The matter involved the Amalgamated Workers’ Union and Fletcher Concrete (trading as Golden Bay Cement). The disputed clause related to the selection, training, and promotion procedures onsite, and preferred those members of the Union who were covered by the applicable collective agreement. Those employees had conditions which other employees did not.
The Employment Relations Authority previously determined in 2015 that the particular clause in the collective agreement conferred an unlawful preference on members of the Union and was therefore unlawful. The Union challenged the Authority’s Determination. The Court invited other parties as interveners, which included Business New Zealand, the CTU, and the EMPU.
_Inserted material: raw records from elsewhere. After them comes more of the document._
Computed values

compound; system; theory; remark; result
non-crystalline SiCN hydrogenated to 39 at.% H (cell formula Si36N22C28H54); reaction Si-H + H2S → Si-SH + H2 of one molecule with one Si-H bond, at one 1.49 Å bond picked as typical, with the attacked Si bonded to H at 1.49, N at 1.73, N at 1.78 and C at 1.95 Å, and the leaving H to 1 Si; r2SCAN+rVV10; the glass is a bond-switching model; "ΔE_ZPE (free gas + empty glass → pre-reactive complex) 0.04 eV; transition-state ΔZPE with respect to the free molecule and the bare glass 0.01 eV; ΔZPE of reaction (free gas + empty glass → reacted glass + gas-phase by-product) -0.10 eV"
fluorinated silicate glass (SiOF) containing 7 at.% F (Si36F8O68 cell); reaction Si-O + HF → Si-F + H-O of one molecule with one Si-O bond, at one Si–O bond (1.62 Å) chosen for its low-lying transition state, where the attacked Si has 1 F and 3 O neighbors and the leaving O has 2 Si neighbors and a bond angle of 122°; r2SCAN+rVV10; the glass is a bond-switching model; ΔE_ZPE (free gas + empty glass → pre-reactive complex) 0.08 eV
amorphous SiO2 of ordinary density, built by bond switching; reaction Si-O + H2O → Si-OH + H-O of one molecule with one Si-O bond, at one 1.62 Å bond picked for a low transition state, with the attacked Si bonded to 4 O, and the leaving O to 2 Si at an angle of 122° to the bond; r2SCAN+rVV10; the glass is a bond-switching model; ΔE_ZPE (free gas + empty glass → pre-reactive complex) 0.12 eV
a-SiN:H ([H] = 20 at.%, cell composition Si44N62H26); reaction Si-N + NH3 → Si-NH2 + H-N of one molecule with one Si-N bond, one typical bond, r = 1.71 Å, θ(Si–N–Si) = 111°/131° to it, nearest neighbors of attacked Si: 4 N, of leaving N: 3 Si; r2SCAN+rVV10; the glass is a bond-switching model; ΔE_ZPE (free gas + empty glass → pre-reactive complex) 0.15 eV
hybrid organosilica glass (SiCOH) with CH2 substituted for one in four bridging oxygens (simulation cell Si32C16O48H32); reaction Si-C + H2O → Si-OH + H-C of one molecule with one Si-C bond, for one 1.84 Å Si–C bond selected for low transition-state energy, attacked Si coordinated by 2 O and 2 C, leaving C by 2 H and 2 Si, at 105°, 113° and 122° to the breaking bond; r2SCAN+rVV10; the glass is a bond-switching model; "ΔE_ZPE (free gas + empty glass → pre-reactive complex) 0.10 eV; transition-state ΔZPE with respect to the free molecule and the bare glass -0.01 eV; ZPE(products) − ZPE(free reactant molecule) − ZPE(empty glass) 0.14 eV"
a-SiBCN containing 8 at.% H (Si28B24N54C8H10 cell); reaction Si-C + H2O → Si-OH + H-C of one molecule with one Si-C bond, one typical bond, r(Si–C) = 2.01 Å, CN(attacked Si) = 2 N + 2 C, CN(leaving C) = 4 Si, θ at C = 91°, 115°, 117° relative to the bond; r2SCAN+rVV10; "the glass is a bond-switching model; this glass's gap and easiest reactions may be those of defects"; ΔE_ZPE (free gas + empty glass → pre-reactive complex) 0.13 eV
hydrogenated amorphous silicon carbide (a-SiC:H, 42 at.% H, Si40C44H60 cell); reaction Si-Si + NH3 → Si-NH2 + H-Si of one molecule with one Si-Si bond, one representative bond, r = 2.33 Å, attacked atom Si (neighbors H ×1, C ×1, Si ×2), leaving atom Si (neighbors C ×3, Si ×1, angles to the bond 99°/103°/114°); r2SCAN+rVV10; "the glass is a bond-switching model; other bonds change too"; "ΔE_ZPE (free gas + empty glass → pre-reactive complex) 0.05 eV; ZPE(products) − ZPE(free reactant molecule) − ZPE(empty glass) 0.04 eV"
OSG (SiCOH) with two methyl groups per three Si atoms (modeled as Si27C18O45H54); reaction Si-CH3 + NH3 → Si-NH2 + CH4 of one molecule with one Si-CH3 bond, at a typical Si–C linkage of 1.83 Å, target Si bonded to 3 O and 1 C, leaving C to 3 H and 1 Si, with Si–C–X angles of 108°, 111° and 113°; r2SCAN+rVV10; the glass is a bond-switching model; "ΔE_ZPE (free gas + empty glass → pre-reactive complex) 0.08 eV; transition-state ΔZPE with respect to the free molecule and the bare glass -0.05 eV; ΔZPE of reaction (free gas + empty glass → reacted glass + gas-phase by-product) 0.00 eV"
amorphous Hf2Si2O5N2; reaction Hf-O + HF → Hf-F + H-O of one molecule with one Hf-O bond, at one 1.89 Å bond picked as typical, with the attacked Hf bonded to 3 O and 2 N, and the leaving O to 1 Si and 1 Hf at an angle of 157° to the bond; r2SCAN+rVV10; a learned potential made the glass; ΔE_ZPE (free gas + empty glass → pre-reactive complex) 0.07 eV
phosphosilicate glass with one P to eight Si (modelled as Si32P4O74); reaction Si-O + HCl → Si-Cl + H-O of one molecule with one Si-O bond, at one 1.63 Å bond picked for a low product, with the attacked Si bonded to 4 O, and the leaving O to 2 Si at an angle of 137° to the bond; r2SCAN+rVV10; "the glass is a bond-switching model; the starting state may be no true minimum"; ΔE_ZPE (free gas + empty glass → pre-reactive complex) 0.03 eV
amorphous hydrogenated silicon-rich nitride (SiN:H) with 13 atomic percent hydrogen (simulation cell Si52N56H16); reaction Si-H + HF → Si-F + H2 of one molecule with one Si-H bond, one typical 1.47 Å Si–H bond, bonded neighbours: 1 H and 3 N for the target Si, 1 Si for the outgoing H; r2SCAN+rVV10; the glass is a bond-switching model; "ΔE_ZPE (free gas + empty glass → pre-reactive complex) 0.07 eV; transition-state ΔZPE with respect to the free molecule and the bare glass -0.03 eV; ΔZPE of reaction (free gas + empty glass → reacted glass + gas-phase by-product) -0.14 eV"
BPSG with an atomic ratio B:P:Si = 3:2:14 (modeled as Si28B6P4O75); reaction P=O + H2O → P(OH)-OH of one molecule with one P=O bond, representative site with d(P=O) = 1.45 Å, nearest-neighbour O at 1.45, 1.56, 1.57 and 1.61 Å from the attacked P, =O atom bound to 1 P; r2SCAN+rVV10; the glass is a bond-switching model; "ΔE_ZPE (free gas + empty glass → pre-reactive complex) 0.11 eV; transition-state ΔZPE with respect to the free molecule and the bare glass 0.00 eV; ZPE(products) − ZPE(free reactant molecule) − ZPE(empty glass) 0.15 eV"
amorphous SiO2 with one OH group to six Si (modelled as Si36O75H6); reaction Si-O + HCl → Si-Cl + H-O of one molecule with one Si-O bond, at one 1.59 Å bond picked as typical, with the attacked Si bonded to 4 O, and the leaving O to 2 Si at an angle of 172° to the bond; r2SCAN+rVV10; the glass is a bond-switching model; ΔE_ZPE (free gas + empty glass → pre-reactive complex) 0.07 eV
non-crystalline Si4O5N2; reaction Si-O + HF → Si-F + H-O of one molecule with one Si-O bond, single site chosen for low product energy, bond length: 1.65 Å, attacked Si coordination: 2 O + 2 N, leaving O coordination: 2 Si, bond angle at that O: 91°; r2SCAN+rVV10; a learned potential made the glass; ΔE_ZPE (free gas + empty glass → pre-reactive complex) 0.08 eV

{"formula": "intermetallic Rh₈Co", "sg": "I4/mmm", "xc": "PBEsol+DMFT", "remark": "not the ground state", "largest persistent d-electron local moment in the paramagnet [Bohr magnetons]": 0.710, "largest instantaneous d-shell moment m_inst [Bohr magnetons]": 1.686, "quasiparticle mass renormalization": 1.371}
{"formula": "intermetallic Hf₃Ru₄Fe", "sg": "P4/mmm", "case": "neutral missing Fe atom (VFe), 32-atom supercell", "xc": "PBEsol+DMFT", "largest persistent d-electron local moment in the paramagnet [Bohr magnetons]": 2.913, "largest instantaneous d-shell moment m_inst [Bohr magnetons]": 3.073}
{"formula": "V2ZnN", "sg": "R-3m", "case": "neutral Zn vacancy, 28-atom cell", "xc": "PBEsol+DMFT", "largest persistent d-electron local moment in the paramagnet [Bohr magnetons]": 0.215, "largest instantaneous d-shell moment m_inst [Bohr magnetons]": 1.877}
{"formula": "intermetallic HfMn₄In", "sg": "F4̄3m", "xc": "PBEsol+DMFT", "largest persistent d-electron local moment in the paramagnet [Bohr magnetons]": 2.892, "largest instantaneous d-shell moment m_inst [Bohr magnetons]": 3.261}
{"formula": "intermetallic NiCu₂", "sg": "P3̄m1", "case": "(101̄0) facet, thickness t = 10.8 Å", "xc": "PBEsol+DMFT", "largest persistent d-electron local moment in the paramagnet [Bohr magnetons]": 0.347, "largest instantaneous d-shell moment m_inst [Bohr magnetons]": 1.003, "quasiparticle mass renormalization": 1.961}
{"formula": "L21 MnCo₂Al", "case": "Pb replacing Mn (PbMn), doped with 25% lead", "xc": "PBEsol+DMFT", "largest persistent d-electron local moment in the paramagnet [Bohr magnetons]": 3.407, "largest instantaneous d-shell moment m_inst [Bohr magnetons]": 3.594}
{"formula": "niobium chromium ruthenium nitride Nb₂CrRuN₂", "sg": "P4mm", "case": "(1 1 0) facet, thickness t = 4.3 Å", "xc": "PBEsol+DMFT", "largest persistent d-electron local moment in the paramagnet [Bohr magnetons]": 0.846, "largest instantaneous d-shell moment m_inst [Bohr magnetons]": 2.258, "quasiparticle mass renormalization": 1.424}
{"formula": "manganese gold selenide MnAuSe₄", "sg": "P2/m", "case": "Br replacing Se (BrSe) (next to 2 Au and 1 Mn), doped with 25% bromine", "xc": "PBEsol+DMFT", "largest persistent d-electron local moment in the paramagnet [Bohr magnetons]": 2.450, "largest instantaneous d-shell moment m_inst [Bohr magnetons]": 2.852}
{"formula": "ZrMnFeP2", "sg": "I-4m2", "case": "Sc substituting for Zr, 1 in 5", "xc": "PBEsol+DMFT", "largest persistent d-electron local moment in the paramagnet [Bohr magnetons]": 0.214, "largest instantaneous d-shell moment m_inst [Bohr magnetons]": 1.815}
{"formula": "Co2B", "sg": "I4/mcm", "case": "P substituting for B, 25% P", "xc": "PBEsol+DMFT", "largest persistent d-electron local moment in the paramagnet [Bohr magnetons]": 0.415, "largest instantaneous d-shell moment m_inst [Bohr magnetons]": 1.469}
{"formula": "Co2Ga2Ge", "sg": "P-3m1", "case": "(10-10) surface, 3.4 Å film", "xc": "PBEsol+DMFT", "largest persistent d-electron local moment in the paramagnet [Bohr magnetons]": 0.353, "largest instantaneous d-shell moment m_inst [Bohr magnetons]": 1.438, "quasiparticle mass renormalization": 1.511}
{"formula": "cobalt aluminum silicide Co₂AlSi₂", "sg": "P3̄m1", "xc": "PBEsol+DMFT", "largest persistent d-electron local moment in the paramagnet [Bohr magnetons]": 0.044, "largest instantaneous d-shell moment m_inst [Bohr magnetons]": 1.285}
{"formula": "hafnium chromium boride Hf₂CrB₆", "sg": "P6/mmm", "case": "(101̄0) facet, thickness t = 13.8 Å", "xc": "PBEsol+DMFT", "largest persistent d-electron local moment in the paramagnet [Bohr magnetons]": 1.271, "largest instantaneous d-shell moment m_inst [Bohr magnetons]": 2.272, "quasiparticle mass renormalization": 2.568}
{"formula": "zirconium nickel antimonide Zr₂Ni₂Sb", "case": "slab cut parallel to the (100) plane, thickness: approx. 10 Å, indexing: ordered cell, substitution: Co for outermost Ni", "xc": "PBEsol+DMFT", "largest persistent d-electron local moment in the paramagnet [Bohr magnetons]": 0.184, "largest instantaneous d-shell moment m_inst [Bohr magnetons]": 1.445, "quasiparticle mass renormalization": 1.148}
{"formula": "Rb₂PdBr₂ClI", "sg": "Amm2", "xc": "PBEsol+DMFT", "largest persistent d-electron local moment in the paramagnet [Bohr magnetons]": 0.001, "largest instantaneous d-shell moment m_inst [Bohr magnetons]": 0.790}
{"formula": "intermetallic Fe₃Co₄", "sg": "R3̄m", "case": "neutral missing Fe atom (VFe) (next to 8 Co), 28-atom supercell", "xc": "PBEsol+DMFT", "largest persistent d-electron local moment in the paramagnet [Bohr magnetons]": 2.247, "largest instantaneous d-shell moment m_inst [Bohr magnetons]": 2.588}
{"formula": "magnesium manganese selenide Mg₂₅Mn₂Se₂₇", "sg": "R3m", "case": "dopants on mutually distant sites", "xc": "PBEsol+DMFT", "largest persistent d-electron local moment in the paramagnet [Bohr magnetons]": 4.837, "largest instantaneous d-shell moment m_inst [Bohr magnetons]": 4.854}
{"formula": "titanium tungsten platinum silicide TiWPt₂Si₄", "sg": "P4/mmm", "xc": "PBEsol+DMFT", "largest persistent d-electron local moment in the paramagnet [Bohr magnetons]": 0.139, "largest instantaneous d-shell moment m_inst [Bohr magnetons]": 1.635}
{"formula": "manganese aluminum", "sg": "Pm3̄m", "xc": "PBEsol+DMFT", "largest persistent d-electron local moment in the paramagnet [Bohr magnetons]": 2.498, "largest instantaneous d-shell moment m_inst [Bohr magnetons]": 2.922}
{"formula": "intermetallic Rh₃Co₇", "sg": "P6̄m2", "xc": "PBEsol+DMFT", "largest persistent d-electron local moment in the paramagnet [Bohr magnetons]": 0.846, "largest instantaneous d-shell moment m_inst [Bohr magnetons]": 1.665}
{"formula": "cadmium indium oxide", "sg": "I4₁/amd", "case": "Nb replacing In (NbIn), 1 out of 8", "xc": "PBEsol+DMFT", "largest persistent d-electron local moment in the paramagnet [Bohr magnetons]": 0.949, "largest instantaneous d-shell moment m_inst [Bohr magnetons]": 1.516}
{"formula": "intermetallic CoPdNi₄", "sg": "C2/m", "xc": "PBEsol+DMFT", "largest persistent d-electron local moment in the paramagnet [Bohr magnetons]": 1.503, "largest instantaneous d-shell moment m_inst [Bohr magnetons]": 1.840, "quasiparticle mass renormalization": 2.983}
{"formula": "α-technetium(III) chloride", "xc": "PBEsol+DMFT", "largest persistent d-electron local moment in the paramagnet [Bohr magnetons]": 0.012, "largest instantaneous d-shell moment m_inst [Bohr magnetons]": 1.744}
{"formula": "molybdenum tungsten aluminum oxide Mo₂WAl₃O₁₂", "sg": "C2/m", "xc": "PBEsol+DMFT", "largest persistent d-electron local moment in the paramagnet [Bohr magnetons]": 0.310, "largest instantaneous d-shell moment m_inst [Bohr magnetons]": 1.580, "quasiparticle mass renormalization": 1.483}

We were invited to act for the EPMU. The Employment Court overturned the Authority’s Determination and held that the preference for the clause in question had a long history and had been negotiated in good faith. The Court held Section 9 specifically permitted such a term in a collective agreement, which was intended to recognise the benefits of a collective agreement.
The Full Bench of the Employment Court considered the history of the legislation and emphasised that the Employment Relations Act provided for productive employment relations and promoted collective bargaining and that unions and employers were free to negotiate terms and conditions which might otherwise amount to preference provisions. The Court held that Parliament had been “content to allow parties to have virtually a free hand when it comes to negotiating terms and conditions of a collective agreement”.
This Judgment is a culmination of a long series of Court Judgments about what constitutes an unlawful preference.
We were very pleased to act for one of the invited intervening parties.